CAN Circuits Shorted Together
In the event the data (+) and data (-) circuits become shorted together, the signal stays at base voltage (2.5V) continuously and all communication capabilities are lost.
CAN (+) Circuit Shorted to Ground
In the event the data (+) circuit becomes shorted to ground, both the data (+) and data (-) circuits are pulled low (0V) and all communication capabilities are lost.
CAN (-) Circuit Shorted to Ground
In the event the data (-) circuit becomes shorted to ground, the data (-) circuit is pulled low (0V) and the data (+) circuit reaches near-normal peak voltage (3.0V) during communication but falls to 0V instead of normal base voltage (2.5V).
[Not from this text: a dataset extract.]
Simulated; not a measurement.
{"formula": "Ca2MnHfO6", "space_group": "P2_1/c", "property": "orbital make-up of the electronic states", "method": {"name": "r²SCAN+U (U = 1.7 eV on Mn), with Löwdin's projections of the states", "program": "our DFT code", "known_error": "In our tests on eleven compounds of Cr to Ni, VASP's U, which acts on other orbitals than our DFT code's, gave the d states 1 to 9 points more of the valence edge, in one made the lowest empty state another band's, and moved the d states' centre up by up to 0.4 eV and the anion's p down by up to 0.6 in the five where those were compared, while another choice of orbitals often changes a share by 10 to 60% of itself."}, "notes": ["Our DFT code projects the states on free atoms' orbitals, made orthogonal by Löwdin's method, and our own script averages over energy, so counts and shares are approximate.", "A shell's centre is the mean energy of the middle 80% of its filled states, over all its element's atoms, and its marks are the means around their 10% and 90% points. Its count includes its share of the bonds, so a formally empty shell has one too.", "What a shell has below the lowest energy that is counted, as in the 2s bands of N, O and F, is left out, so its count can be short.", "Energies are from the valence-band top, and states are counted down to −12 eV. A shell may have gaps between its marks, so its centre is a mean and needn't be a level. Weight in a distant band can pull a mark far out, and the centre too.", "The U lowers the filled states of the shell that it acts on and raises the empty ones, so these figures depend on its size.", "The shares of the highest filled and the lowest empty state are means over any states that are degenerate with them. Those within 0.3 eV can differ, since a flatter band nearby can outweigh that state.", "The rest of the states lies in shells that aren't named, such as most elements' outer s, or in no orbital, as between the atoms. Most metals' empty p shells aren't projected on, so their neighbours' counts and shares take in part of that weight.", "The empty d shell of Ca is projected on for the shares, and not for the counts.", "The d shell of Ca is wide enough to take in part of the neighbours' states, so its weight in the filled states can be too high.", "These states are calculated without spin–orbit coupling, which would split Hf 5d.", "The remaining notes are on the crystal's structure and ground state.", "In our tests on oxides, the gap in r²SCAN with a U missed measured ones by 0.5 eV on average, and was about as often too wide as too narrow.", "r²SCAN+U can choose the wrong magnetic order, or give one to a crystal that really has none."], "caution": "The crystal's structure or ground state is in some doubt; see the notes after the results.", "values": {"filled_shells": {"Mn 3d": {"electrons_per_atom": 4.8, "centre_eV": -3.46, "lower_mark_eV": -4.7, "upper_mark_eV": -0.6}, "Hf 5d": {"electrons_per_atom": 1.8, "centre_eV": -2.82, "lower_mark_eV": -4.4, "upper_mark_eV": -1.2}, "O 2p": {"electrons_per_atom": 5.1, "centre_eV": -1.81, "lower_mark_eV": -4.1, "upper_mark_eV": -0.2}}, "shares_within_0.3_eV_of_the_valence_band_top_percent": {"O 2p": 90, "Mn 3d": 5, "Ca 3d": 2, "the rest": 2}, "shares_within_0.3_eV_of_the_conduction_band_bottom_percent": {"Mn 3d": 53, "O 2p": 27, "Hf 5d": 9, "Ca 3d": 1, "the rest": 9}, "shares_of_the_highest_filled_state_percent": {"O 2p": 97, "Ca 3d": 1, "the rest": 2}, "shares_of_the_lowest_empty_state_percent": {"Mn 3d": 54, "O 2p": 23, "Hf 5d": 13, "Ca 3d": 1, "the rest": 9}}, "structure": {"cell": {"a": 5.414, "b": 5.51, "c": 9.392, "beta": 124.86}, "sites": [["Ca", "4e", 0.2388, 0.0438, 0.7489], ["Mn", "2a", 0, 0, 0], ["Hf", "2d", 0.5, 0, 0.5], ["O", "4e", 0.1525, 0.2178, 0.4564], ["O", "4e", 0.2385, 0.6993, 0.4566], ["O", "4e", 0.3222, 0.0228, 0.2394]], "relaxed_in": "r²SCAN+U (U = 1.7 eV on Mn)", "starting_structure": "a calculated one from the Alexandria database"}, "ground_state": {"method": "r²SCAN+U", "program": "our DFT code", "energy_above_hull_meV_per_atom": 5, "magnetic_order": "antiferromagnetic"}, "notes_on_the_results": {"notes": ["The remaining notes are on the crystal's structure and ground state.", "In rougher runs, whose k-points may differ, another magnetic order has nearly the lowest one's energy, and a gap in r²SCAN+U that is about 0.3 eV wider."]}, "run_times": {"this_property": ["Our DFT code, r²SCAN+U single point with density of states, 2 runs (20 atoms, 100 k-points, 800-point k-mesh for the density of states, spin-polarised): 2.5 to 6.5 min each on 16 vCPUs (AMD EPYC).", "Of these, the runs added for the analysis of the shells (methods run: r²SCAN+U) used 40 vCPU-minutes.", "Of these, the runs added for the analysis of the band edges (methods run: r²SCAN+U) used 1.7 vCPU-hours.", "A calculation may also rest on runs that weren't added for it."]}}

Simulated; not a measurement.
{"formula": "Ca2Ir2GaAl3", "space_group": "Cm", "property": "relaxed structure and formation energy", "method": {"name": "r²SCAN", "program": "dft", "known_error": "On alloys and other crystals with few anions or none in our tests, it missed measured formation enthalpies by 0.05 eV per atom and volumes by 1.5% on average. Its competing phases and elements may have used any of our builds. Put on one zero, their energies agreed within 0.13 meV per atom in nine of ten, but about one magnetic run in fifty ended in another state."}, "notes": ["A learned potential took the relaxation's first steps, and DFT finished it. No distortion of lower symmetry was looked for, except any that an order of spins or orbitals brings, so the crystal may be unstable against one.", "The values with spin–orbit coupling rest on a further run, with no atom moved. All the others leave it out.", "The hull is built from a list of measured and predicted phases of these elements, in the same method. Most of those were relaxed by a learned potential and then loosely by DFT, which in a few left the potential's cell as it was.", "In our tests the cohesive energies of 22 transition metals missed by 0.4 eV per atom on average, and a compound carries its elements' errors in proportion.", "The states at the Fermi level are averaged over about 0.1 eV.", "A label such as Ca1 counts that element's sites, in the structure's order.", "The formation energy is relative to fcc Ca, fcc Ir, α-Ga and fcc Al.", "Our list of phases has no other structure of this formula, so none was compared."], "values": {"formation_energy_eV_per_atom": -0.742, "energy_above_hull_meV_per_atom": 48, "cohesive_energy_eV_per_atom": 4.75, "band_gap_eV": 0.0, "states_at_fermi_level_per_eV_per_atom": 0.44, "unenhanced_sommerfeld_coefficient_mJ_per_K2_per_mol_of_atoms": 1.04, "density_g_per_cm3": 6.41, "volume_Å3_per_atom": 19.93, "magnetic_order": "none", "formation_energy_with_spin_orbit_eV_per_atom": -0.733, "band_gap_with_spin_orbit_eV": 0.0, "states_at_fermi_level_with_spin_orbit_per_eV_per_atom": 0.44, "dimensions_of_bonding": 3, "is_polar": true, "nearest_neighbours_Å": {"Ir–Al": 2.5, "Ir–Ga": 2.55, "Ca–Ir": 2.89}, "neighbours": {"Ca1": "3 Ir (1 at 2.89 and 2 at 3.20 Å), 8 Al at 3.18 to 3.49 Å, 2 Ga at 3.23 Å and 2 Ca at 3.76 and 3.83 Å", "Ca2": "3 Ir (1 at 2.92 and 2 at 3.18 Å), 7 Al at 3.17 to 3.52 Å, 3 Ga (1 at 3.26 and 2 at 3.43 Å) and 2 Ca at 3.76 and 3.83 Å", "Ir1": "5 Al (1 at 2.52, 2 at 2.53 and 2 at 2.54 Å), 1 Ga at 2.55 Å and 3 Ca (1 at 2.89 and 2 at 3.20 Å)", "Ir2": "4 Al (1 at 2.50 and 3 at 2.52 Å), 2 Ga at 2.58 Å and 3 Ca (1 at 2.92 and 2 at 3.18 Å)", "Ga": "3 Ir (1 at 2.55 and 2 at 2.58 Å), 3 Al (1 at 2.76 and 2 at 2.84 Å) and 5 Ca (2 at 3.23, 1 at 3.26 and 2 at 3.43 Å)", "Al1": "3 Ir at 2.52 Å, 1 Ga at 2.76 Å, 2 Al at 2.77 Å and 5 Ca (1 at 3.17, 2 at 3.32 and 2 at 3.52 Å)", "Al2": "3 Ir (1 at 2.50 and 2 at 2.54 Å), 3 Al (1 at 2.74 and 2 at 2.77 Å) and 5 Ca (1 at 3.20, 2 at 3.31 and 2 at 3.49 Å)", "Al3": "3 Ir (1 at 2.52 and 2 at 2.53 Å), 1 Al at 2.74 Å, 2 Ga at 2.84 Å and 5 Ca (1 at 3.18, 2 at 3.26 and 2 at 3.49 Å)"}, "lowest_mixture_of_other_formulas": [{"formula": "Ca6Ir7Al16", "space_group": "Fm-3m", "share_of_atoms": 0.572, "formation_energy_eV_per_atom": -0.821, "structure_is_by_analogy": true}, {"formula": "Ca3Ir2Ga3", "space_group": "Pnma", "share_of_atoms": 0.21, "formation_energy_eV_per_atom": -0.697, "structure_is_from": "the Materials Project"}, {"formula": "IrAl", "space_group": "Pm-3m", "share_of_atoms": 0.118, "formation_energy_eV_per_atom": -1.037, "structure_is_from": "the Materials Project"}, {"formula": "Ca8Ga7", "space_group": "P2_13", "share_of_atoms": 0.099, "formation_energy_eV_per_atom": -0.519, "structure_is_by_analogy": true}], "energy_above_that_mixture_meV_per_atom": 48}, "structure": {"cell": {"a": 10.643, "b": 4.166, "c": 7.192, "beta": 90.21}, "sites": [["Ca", "2a", 0, 0, 0], ["Ca", "2a", 0.1137, 0, 0.5057], ["Ir", "2a", 0.2718, 0, 1.0014], ["Ir", "2a", 0.8394, 0, 0.5004], ["Ga", "2a", 0.3927, 0, 0.6959], ["Al", "2a", 0.3808, 0, 0.3131], ["Al", "2a", 0.729, 0, 0.1923], ["Al", "2a", 0.7298, 0, 0.8107]], "relaxed_in": "r²SCAN", "before_relaxation": {"source": "a calculated one from the Open Quantum Materials Database", "space_group": "Cm", "cell": {"a": 10.593, "b": 4.185, "c": 7.198, "beta": 90.23}, "sites": [["Ca", "2a", 0, 0, 0], ["Ca", "2a", 0.1194, 0, 0.5038], ["Ir", "2a", 0.2739, 0, 0.9998], ["Ir", "2a", 0.8424, 0, 0.4992], ["Ga", "2a", 0.4035, 0, 0.6967], ["Al", "2a", 0.389, 0, 0.3101], ["Al", "2a", 0.726, 0, 0.1925], ["Al", "2a", 0.7264, 0, 0.8085]]}}, "notes_on_the_results": {"notes": ["No lower state came from starting with parallel or opposed spins."]}, "run_times": {"relaxation_and_ground_state": ["The learned potential PET-MAD, first guess at the structure, which DFT may not use (8 atoms): 13 s on 4 vCPUs (AMD EPYC).", "r²SCAN single point, 9 runs (8 atoms): from 9 s (225 k-points, light settings) to 25 s (225 k-points, spin-polarised, light settings) on 4 vCPUs, summing to 2.2 min.", "r²SCAN single point, 5 runs: from 11 s (8 atoms, 540 k-points) to 28 s (16 atoms, 120 k-points, spin-polarised, light settings) on 16 vCPUs (AMD EPYC), summing to 80 s.", "r²SCAN relaxation, 2 runs (8 atoms): 13 s (240 k-points, 6 steps) and 23 s (540 k-points, 5 steps) on 16 vCPUs (AMD EPYC).", "r²SCAN single point with band energies (8 atoms, 288 k-points, bands at 377 k-points): 15 s on 16 vCPUs (AMD EPYC).", "r²SCAN single point with density of states (8 atoms, 108 k-points, 864-point k-mesh for the density of states): 9 s on 16 vCPUs (AMD EPYC).", "r²SCAN+SOC single point with density of states (8 atoms, 108 k-points, 864-point k-mesh for the density of states): 29 s on 16 vCPUs (AMD EPYC).", "Together these used 55 vCPU-minutes."]}}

Communication may continue but at a degraded level.
CAN (+) Circuit Shorted to Battery Voltage
In the event the data (+) circuit becomes shorted to battery voltage, the data (+) circuit is pulled high (12V) and the data (-) circuit falls to abnormally high voltage (above 5V) during communication and reaches battery voltage (12V) for peak voltage. Communication may continue but at a degraded level.
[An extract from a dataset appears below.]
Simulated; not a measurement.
{"series": "Films of NbZn3 (space group Pm-3m) with diffuse faces", "what_changes": "the face and the current's direction", "about": "These values are gathered from the members' own records, and the series may have further members that aren't given here. A pair of members is compared in the methods that have both. The methods disagree on it if two put it in opposite orders, each by more than any stated margin, and it's otherwise too close to tell if one is within that margin. Signs are counted likewise. A percentage is null where the mean size is within the margin. Agreement between methods doesn't show that they're right.", "quantities": [{"quantity": "the resistivity at 10 nm and 295 K, in µΩ cm", "methods_and_checks": ["Plane-wave PAW DFT, on perfect crystals, each at its functional's own 0 K lattice. Each film or square line is a flawless single crystal at 295 K, with the bulk's bands, and with walls that are assumed to scatter every electron diffusely. Grain boundaries, liners, surface states and confinement are left out, so the narrowest widths only show that model's limit. It's solved in the relaxation-time approximation, in which each state takes the transport time of the nearest patch of the Fermi surface in the bulk's full Boltzmann solution for scattering by phonons. A mean is over 192 evenly spread orientations, as for long grains in series. This model passed its lab check on elemental metals' films. With diffuse faces the main method differed from 16 measured rises in resistivity of thin single-crystal films, of 6 elemental metals and nearly all from one laboratory, by 39% on average (12 too low), where our limit for passing is 50%, and gave about half of the one magnet's. It differed from 12 less certain values by a factor of 1.5 on average. An earlier study of this model missed a stricter limit on more films. Lines are unchecked. No compound has a firm check. The indices count a conventional cell whose a, b and c are 3.90, 3.90 and 3.90 Å."], "members": [{"member": "(001), with the current along [100]", "r²SCAN": 18.3, "PBEsol": 17.0, "RPBE": 19.2, "r²SCAN with spin–orbit coupling": 18.4}, {"member": "(001), with the current at right angles to [100]", "r²SCAN": 18.3, "PBEsol": 17.0, "RPBE": 19.2, "r²SCAN with spin–orbit coupling": 18.4}, {"member": "(110), with the current along [001]", "r²SCAN": 20.4, "PBEsol": 19.2, "RPBE": 21.3, "r²SCAN with spin–orbit coupling": 20.5}, {"member": "(110), with the current at right angles to [001]", "r²SCAN": 17.7, "PBEsol": 16.7, "RPBE": 18.9, "r²SCAN with spin–orbit coupling": 17.8}, {"member": "(111), with the current along [10-1]", "r²SCAN": 17.2, "PBEsol": 16.2, "RPBE": 18.4, "r²SCAN with spin–orbit coupling": 17.3}, {"member": "(111), with the current at right angles to [10-1]", "r²SCAN": 17.2, "PBEsol": 16.2, "RPBE": 18.4, "r²SCAN with spin–orbit coupling": 17.3}], "agreement": {"margin": 0.2, "all methods": {"on_each_member's_sign": {"agree": 6, "disagree": 0}, "on_each_pair's_order": {"agree": 13, "disagree": 0, "too_close_to_tell": 2}}, "PBEsol against r²SCAN": {"on_each_member's_sign": {"agree": 6, "disagree": 0}, "on_each_pair's_order": {"agree": 13, "disagree": 0, "too_close_to_tell": 2}, "mean_difference": -1.13, "mean_absolute_difference_as_percent_of_the_mean_size": 6.2, "mean_absolute_difference_in_changes_between_members_as_percent_of_their_mean_size": 13.1}, "RPBE against r²SCAN": {"on_each_member's_sign": {"agree": 6, "disagree": 0}, "on_each_pair's_order": {"agree": 13, "disagree": 0, "too_close_to_tell": 2}, "mean_difference": 1.05, "mean_absolute_difference_as_percent_of_the_mean_size": 5.8, "mean_absolute_difference_in_changes_between_members_as_percent_of_their_mean_size": 13.6}, "r²SCAN with spin–orbit coupling against r²SCAN": {"on_each_member's_sign": {"agree": 6, "disagree": 0}, "on_each_pair's_order": {"agree": 13, "disagree": 0, "too_close_to_tell": 2}, "mean_difference": 0.1, "mean_absolute_difference_as_percent_of_the_mean_size": 0.5, "mean_absolute_difference_in_changes_between_members_as_percent_of_their_mean_size": 0.0}}}]}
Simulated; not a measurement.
{"formula": "Ag2F5", "space_group": "P-1", "property": "surface energy and band edges", "of": {"face": "(1 0 -2)", "termination": "F, with F at 0.12 Å and F at 0.49 Å beneath it as cut"}, "method": {"name": "r²SCAN on a slab, with HSE06 for the band edges that are marked so", "program": "dft", "known_error": "Magnets with a gap are untested, and on ten faces of other crystals ionisation energies were on average 0.8 eV too low in r²SCAN and 0.4 eV off in HSE06, and up to 1.7 and 1.1 too low."}, "notes": ["The slab was started in the crystal's magnetic order, and no other was tried at the face.", "The moments are sizes, for each element's outermost atoms, however deep those lie. Each is within a sphere whose radius is about 0.4 of its atom's shortest bond, so a change in that bond at the face changes the value by that alone.", "The cut parts a slightly buckled plane of atoms, and a face that ends in the whole plane can have very different values.", "The cut breaks 5.6 Ag–F (2.12 to 2.24 Å) bonds per nm², besides 3.7 Ag–F (2.61 to 2.70 Å) contacts, for the two new faces together.", "The slab's atoms weren't shaken in DFT, so any distortion that orders the orbitals at the face may have been missed. In our tests with a U on six faces whose ions have a choice of orbitals, shaking lowered two surface energies, by 12 and 23%.", "The slab is bare and stoichiometric. A learned potential (PET-OMat) chose its cut and starting positions, from which r²SCAN relaxed it, with its middle held. A reconstruction may have been missed.", "The remaining notes are on the crystal's structure and ground state.", "r²SCAN can choose the wrong magnetic order, or give one to a crystal that really has none."], "caution": "Some of these results are doubtful; see the notes after them.", "values": {"surface_energy_J_per_m2": 0.29, "ionisation_energy_eV": 8.38, "electron_affinity_eV": 7.94, "ionisation_energy_hse06_eV": 9.36, "electron_affinity_hse06_eV": 7.53, "gap_at_face_eV": 0.43, "tensile_surface_stress_averaged_over_directions_N_per_m": 0.5, "outer_atoms_move_out_from_slab_middle_A": {"F": -0.02}, "moment_within_spheres_of_topmost_atoms_μB": {"Ag": 0.01}, "their_moment_within_spheres_in_the_crystal_μB": {"Ag": 0.01}}, "structure": {"cell": {"a": 4.923, "b": 7.373, "c": 11.178, "alpha": 88.72, "beta": 90.75, "gamma": 105.72}, "sites": [["Ag", "1a", 0, 0, 0], ["Ag", "1b", 0, 0, 0.5], ["Ag", "1c", 0, 0.5, 0], ["Ag", "1g", 0, 0.5, 0.5], ["Ag", "2i", 0.455, 0.2876, 0.2672], ["Ag", "2i", 0.4561, 0.7786, 0.2517], ["F", "2i", 0.0151, 0.6594, 0.6355], ["F", "2i", 0.069, 0.7766, 0.9234], ["F", "2i", 0.1164, 0.6256, 0.1599], ["F", "2i", 0.1639, 0.7304, 0.4079], ["F", "2i", 0.2103, 0.0551, 0.6595], ["F", "2i", 0.3092, 0.1677, 0.9133], ["F", "2i", 0.3439, 0.0497, 0.1845], ["F", "2i", 0.3878, 0.1457, 0.4191], ["F", "2i", 0.4414, 0.4749, 0.6483], ["F", "2i", 0.47, 0.5724, 0.8803]], "relaxed_in": "r²SCAN", "starting_structure": "a measured one from the Crystallography Open Database", "slab": {"atoms": 140, "thickness_A": 18.1, "surface_cell": {"a": 7.37, "b": 14.8, "gamma": 99.4}}}, "ground_state": {"method": "r²SCAN", "program": "dft", "energy_above_hull_meV_per_atom": 0, "magnetic_order": "ferrimagnetic"}, "notes_on_the_results": {"notes": ["Relaxing forms new Ag–F bonds of 2.16 Å in place of severed ones.", "It moves F atoms by up to 1.2 Å, so the values are of a face that has rearranged, and may no longer end as it was cut.", "The remaining notes are on the crystal's structure and ground state.", "Its opposed Ag moments are equal, as in an antiferromagnet, and it counts as ferrimagnetic only because no symmetry relates their sites.", "Against the structure on which the magnetic orders were first compared, the lowest one's relaxation strains the crystal by up to 1.1% and shifts atoms by up to 0.15 Å.", "Without a U, the gap in r²SCAN of a compound with moments on an open d shell can be several times too narrow."]}, "run_times": {"this_property": ["The learned potential PET-OMat, first guess at the structure, which DFT may not use (28 atoms): 16 s on 4 vCPUs (AMD EPYC).", "The learned potential PET-OMat, screening and relaxations of candidate slabs, 4 runs: from 2.5 min (at most 96 atoms, 1 face) to 8.0 min (at most 96 atoms, 14 faces) on 16 vCPUs, summing to 20 min.", "r²SCAN relaxation in a fixed cell, 10 runs (spin-polarised, cell with vacuum): from 58 s (28 atoms, 15 k-points, 8 steps) to 8.8 min (56 atoms, 40 k-points, 11 steps) on 16 vCPUs (AMD EPYC), summing to 39 min.", "r²SCAN relaxation in a fixed cell (140 atoms, 20 k-points, spin-polarised, cell with vacuum, 8 steps): 10 min on 32 vCPUs (AMD EPYC).", "r²SCAN single point, 20 runs (spin-polarised): from 28 s (28 atoms, 96 k-points) to 8.3 min (56 atoms, 88 k-points, cell with vacuum) on 16 vCPUs, summing to 78 min.", "r²SCAN single point, 3 runs (140 atoms, 40 k-points, spin-polarised, cell with vacuum): 12 to 25 min each on 32 vCPUs (Intel Xeon), summing to 52 min.", "r²SCAN single point with band energies, 3 runs (spin-polarised): from 12 s (28 atoms, 24 k-points, bands at 1 k-point) to 7.5 min (140 atoms, 8 k-points, bands at 17 k-points, cell with vacuum) on 16 vCPUs (AMD EPYC), summing to 8.1 min.", "HSE06 single point with band energies (28 atoms, 24 k-points, bands at 4 k-points, spin-polarised): 2.1 min on 16 vCPUs (AMD EPYC).", "HSE06 single point, 3 runs (spin-polarised, cell with vacuum): from 3.3 min (28 atoms, 15 k-points) to 19 min (84 atoms, 6 k-points) on 16 vCPUs (AMD EPYC), summing to 40 min.", "Together these used 83 vCPU-hours.", "These runs were for 5 cuts of its faces together."]}}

CAN (-) Circuit Shorted to Battery Voltage
In the event the data (-) circuit becomes shorted to battery voltage, both the data (+) and data (-) circuits are pulled high (12V) and all communication capabilities are lost.
CAN Circuit Signal Corruption
Rhythmic oscillations, inductive spikes or random interference can corrupt the network communications. The corruption signal source may be outside electrical interference such as motors or solenoids or internal interference generated from a module on the network. In some cases, an open in either the data (+) or data (-) circuit to a network module may cause the module to emit interference on the one circuit which is still connected. The trace shown is an example of a sawtooth pattern transmitted from a module with one open network circuit.
Other corruptions may be present when a module is intermittently powered up and down. The module on power up may initiate communication out of sync with other modules on the network causing momentary communication outages.